How Do I Make a Good Decision?

Six takeaways:

Life will never fail to confront us with difficult decisions. Here, ethicist Daniel Wyzynski offers six steps drawn from ethical decision-making frameworks to help you address life’s hardest choices from a place of clarity, understanding, and assuredness.

When faced with a hard decision, you should:

  1. Frame the Question and Define the Conflict: Clarify the issue at hand. Do not confuse being involved in a decision with being accountable. Take emotion or personal dynamics out of the equation to reach the most exact line of thought on the decision at hand.
  2. Explore All Options, Especially the Uncomfortable Ones: Map out all plausible avenues. Listing all of them– even those that seem far fetched– allows for the most informed ability to select the best route forward.
  3. Gather the Information You Need: Try to understand both what you know and what you don’t know about a decision. Lean into reliable, verifiable facts to do so.

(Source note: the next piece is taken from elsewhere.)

First-principles data

HSE06 on r2SCAN geometries gives an O atom (bonded to 2 In and 1 Ga; 2.92 Å from the defect) at an O vacancy holding one H (charge -1; as H on metal; the missing O was bonded to 2 Ga and 1 Zn; nearest metals Zn at 1.5 Å, Ga at 1.7 Å, Ga at 2.1 Å, In at 3.3 Å and In at 3.8 Å) in a-InGaZnO$_4$ at a low density of 5.24 g/cm³ (remark: such values missed their lab check; a learned potential made the glass; metals trap two of the electrons, and in HSE06 such forms are almost never as stable as charge +1) a ¹⁷O quadrupolar coupling constant C_Q of 5.87 MHz.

Identifying and addressing information gaps is key to making an assured decision.
  4. Surface Values and Principles: Every decision you make reflects a set of values, consciously or not. SO: understand your bedrock values. Naming them gives structure to your reasoning. It helps you self-articulate not only the choice itself, but why you felt right in making it.
  5. Seek Out Other Perspectives: Pursue the knowledge & experience of others. Be honest with yourself about your blind spots or biases that may influence your decision-making process, and go to those that you think may help overcome those gaps.
  6. Deliberate and Justify Your Choice: Reflect, build lists, and make a deliberative decision: one you can explain, stand behind, and live with. This is what will allow you to make decisions with intention.